Welcome to the Future of Noise Canceling


This blurring of the lines between audio and health devices looks set to be a trend across the industry. “We really want to make sure that we take care of our customers’ hearing,” says Miikka Tikander, the Helsinki-based head of audio at Bang & Olufsen. Tikander points to recent data about the decline in hearing health in young adults and reports that there was a lot of emphasis from manufacturers on ANC and hearing health at the AES’ Headphone Technology conference in Espoo, Finland this August.

“Apple has a big lead in that area,” he says. “We want to make sure that our headphones can adapt, make this choice [on when to block out sound] on your behalf, if you let it, of course. Some people don’t like that idea, but if there’s a noisy event in your surroundings, the headset can take care of it, just tune it out a bit and get you back to normal listening once you are away from that noise.”

Enter the “Sound Bubble”

Hearvana AI is one startup looking to go much further than the AirPods’ current suite of noise canceling and ambient noise features. Cofounded by Shyam Gollakota, a computer science & engineering professor at the University of Washington, and two of his students, Malek Itani and Tuochao Chen, Hearvana recently raised $6 million in a pre-seed round which included none other than Amazon’s Alexa Fund.

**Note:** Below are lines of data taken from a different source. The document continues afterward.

Calculated properties

crystal; space group; system; theory; remark; result
L1₂-ordered Pd3Ag; -; -2.25% (001) biaxial strain; HSE06; -; "electronic DOS in a window of about ±0.2 eV centered on the Fermi energy 0.733 states/eV per atom; direction-averaged in-plane stress σ_ip (positive for tension) -3.419 GPa"
tetragonal BaPdSnSi2; I4mm, #107; in the unit cell of BaPdGeSi2; WC; -; electronic DOS in a window of about ±0.2 eV centered on the Fermi energy 0.324 states/eV per atom
Ni3In2Se2 shandite; -; -0.75% (11-20) biaxial strain; r²SCAN+rVV10; -; "electronic DOS in a window of about ±0.2 eV centered on the Fermi energy 0.496 states/eV per atom; E_strained − E_unstrained 0.896 meV/atom; direction-averaged in-plane stress σ_ip (positive for tension) -1.136 GPa"
Cr4N; Cmmm; at 5 GPa; WC; -; electronic DOS in a window of about ±0.2 eV centered on the Fermi energy 1.034 states/eV per atom
orthorhombic niobium disilicide (NbSi2); Cmcm, #63; -; r²SCAN+D3(BJ); -; electronic DOS in a window of about ±0.2 eV centered on the Fermi energy 0.374 states/eV per atom
orthorhombic SrPtZn2Ga; Imm2, #44; -; r²SCAN+SOC; -; electronic DOS in a window of about ±0.2 eV centered on the Fermi energy 0.424 states/eV per atom
tetragonal SrCd2Si2; I4/mmm, #139; -; PBEsol+D3; -; electronic DOS in a window of about ±0.2 eV centered on the Fermi energy 0.285 states/eV per atom
hcp Cd; P63/mmc; -2.25% uniaxial strain along [11-20]; rSCAN; -; "electronic DOS in a window of about ±0.2 eV centered on the Fermi energy 0.227 states/eV per atom; longitudinal stress in uniaxial tension (+) or compression (−) -0.257 GPa"
cubic BeAlB; F-43m, #216; -; r2SCAN; -; electronic DOS in a window of about ±0.2 eV centered on the Fermi energy 0.017 states/eV per atom
trigonal MoReS3Se; P3m1, #156; -; r²SCAN+D3(BJ); -; electronic DOS in a window of about ±0.2 eV centered on the Fermi energy 0.473 states/eV per atom
hexagonal HfTa2; P-6m2, #187; in the unit cell of HfZr2; LDA; -; "electronic DOS in a window of about ±0.2 eV centered on the Fermi energy 1.310 states/eV per atom; Fermi-surface average of v_F 3.203 10⁵ m/s"
rhombohedral ordered Sn0.25Ge0.75; R3m, #160; +1% (0001) biaxial strain; r2SCAN; -; "electronic DOS in a window of about ±0.2 eV centered on the Fermi energy 0.045 states/eV per atom; E_strained − E_unstrained 2.205 meV/atom; direction-averaged in-plane stress σ_ip (positive for tension) 1.350 GPa"
Ag2Cu3Al2; C2/m; -2% uniaxial strain along [001]; HSE06; -; "electronic DOS in a window of about ±0.2 eV centered on the Fermi energy 0.238 states/eV per atom; E_strained − E_unstrained 1.639 meV/atom; longitudinal stress in uniaxial tension (+) or compression (−) -1.581 GPa"
orthorhombic La2YTi; Pmmm, #47; in the unit cell of La2YSc; PBEsol; doubtful: it relaxed to a cell whose proportions differ from the given one's by over 8%; "electronic DOS in a window of about ±0.2 eV centered on the Fermi energy 1.513 states/eV per atom; Fermi-surface average of v_F 2.391 10⁵ m/s; ħω_p (directional average) 3.390 eV; direction-averaged ρλ 14.14 10⁻¹⁶ Ω m²"
tetragonal ZrCuGeSi; P4/nmm, #129; -; r²SCAN+SOC; -; electronic DOS in a window of about ±0.2 eV centered on the Fermi energy 0.387 states/eV per atom
tetragonal CoAg2SnSe4; I-4, #82; -; PBEsol; not the ground state; "electronic DOS in a window of about ±0.2 eV centered on the Fermi energy 0.386 states/eV per atom; spin polarization near the Fermi level -46.73 %; largest local magnetic moment (spin contribution) 1.946 Bohr magnetons"
NiGe; Pmmn; -; LDA; -; "electronic DOS in a window of about ±0.2 eV centered on the Fermi energy 0.309 states/eV per atom; Fermi-surface average of v_F 6.031 10⁵ m/s"
orthorhombic InB2As3; Imm2, #44; in the unit cell of GaB2As3; PBEsol; -; electronic DOS in a window of about ±0.2 eV centered on the Fermi energy 0.051 states/eV per atom
hexagonal Ni2Cu3Al3; P-62m, #189; -; HSE12s; -; electronic DOS in a window of about ±0.2 eV centered on the Fermi energy 0.217 states/eV per atom
trigonal RuNi; P3m1, #156; -; HSE06; -; electronic DOS in a window of about ±0.2 eV centered on the Fermi energy 0.872 states/eV per atom
CaCu2AgZn2; P-3m1; -; r2SCAN; -; electronic DOS in a window of about ±0.2 eV centered on the Fermi energy 0.375 states/eV per atom
trigonal PdAuAgIn2; P3m1, #156; -; LDA; -; electronic DOS in a window of about ±0.2 eV centered on the Fermi energy 0.375 states/eV per atom
CaNiO2; Cmcm; -; LDA; -; "electronic DOS in a window of about ±0.2 eV centered on the Fermi energy 0.444 states/eV per atom; spin polarization near the Fermi level -29.11 %; largest local magnetic moment (spin contribution) 0.328 Bohr magnetons"
tetragonal TiAgCu; I4mm, #107; -; AM05; -; "electronic DOS in a window of about ±0.2 eV centered on the Fermi energy 0.763 states/eV per atom; Fermi-surface average of v_F 1.673 10⁵ m/s; largest local magnetic moment (spin contribution) 0.028 Bohr magnetons"
tetragonal Sc3Pd2Pt; P4/mmm, #123; -; PBEsol; -; "electronic DOS in a window of about ±0.2 eV centered on the Fermi energy 0.631 states/eV per atom; ħω_p (directional average) 6.409 eV; Drude ħω_p (ab-plane component) 6.421 eV; Drude plasma energy ħω_p along the c axis 6.385 eV; direction-averaged ρλ 8.039 10⁻¹⁶ Ω m²; ρλ figure of merit for basal-plane transport 7.956 10⁻¹⁶ Ω m²"
tetragonal Pd8Te; I4/mmm, #139; uniaxial [001] strain of -1%; optB88-vdW; -; electronic DOS in a window of about ±0.2 eV centered on the Fermi energy 1.052 states/eV per atom
hexagonal Zr5Zn; P-62m, #189; sheared by +1.5% between the [1-100] and [11-20] axes; PBEsol; -; "electronic DOS in a window of about ±0.2 eV centered on the Fermi energy 0.973 states/eV per atom; E_strained − E_unstrained 0.686 meV/atom; shear stress τ 0.682 GPa"
ZrTaSi; Imma; -; LDA; -; electronic DOS in a window of about ±0.2 eV centered on the Fermi energy 0.701 states/eV per atom
orthorhombic SnCu; Cmcm, #63; -; LDA; -; "electronic DOS in a window of about ±0.2 eV centered on the Fermi energy 0.344 states/eV per atom; Fermi-surface average of v_F 10.86 10⁵ m/s"
cubic ZrPtPdMg; F-43m, #216; -; PBEsol; -; "electronic DOS in a window of about ±0.2 eV centered on the Fermi energy 0.621 states/eV per atom; Fermi-surface average of v_F 5.398 10⁵ m/s; Voigt–Reuss–Hill shear modulus 38.92 GPa; modulus of elasticity (Hill average) 107.5 GPa; single-crystal elastic constant C11 177.6 GPa; single-crystal elastic constant C12 136.9 GPa"
tetragonal ZrCuAg; P4/nmm, #129; in the unit cell of ZrPdAg; r²SCAN+SOC; -; electronic DOS in a window of about ±0.2 eV centered on the Fermi energy 0.502 states/eV per atom
Sc6O; P-31m; at 2 GPa; LDA; -; electronic DOS in a window of about ±0.2 eV centered on the Fermi energy 1.401 states/eV per atom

One of the startup’s first big innovations was “semantic hearing,” which was the first project they approached, around three years ago. The team built a hardware prototype—a pair of on-ear headphones with six microphones across the headband, connected to an Orange Pi microcontroller—to test out a model that had been trained to recognize 20 different types of ambient sounds. This included things like sirens, car horns, birdsong, crying babies, alarm clocks, pets, and people talking, and then allowed the user to isolate say, one person’s voice as a “spotlight,” and block out all the other frequencies.

“So I’m going to the beach and I want to listen to just ocean sounds and not the people talking next to me, or I’m in the house vacuum cleaning but I still want to listen to people knocking on the door or important sounds, like a baby crying,” explains Gollakota, who is based in Seattle. “And that’s what we solved first. This was the difference between a vacuum cleaner and a door knock. They sound pretty different, right?”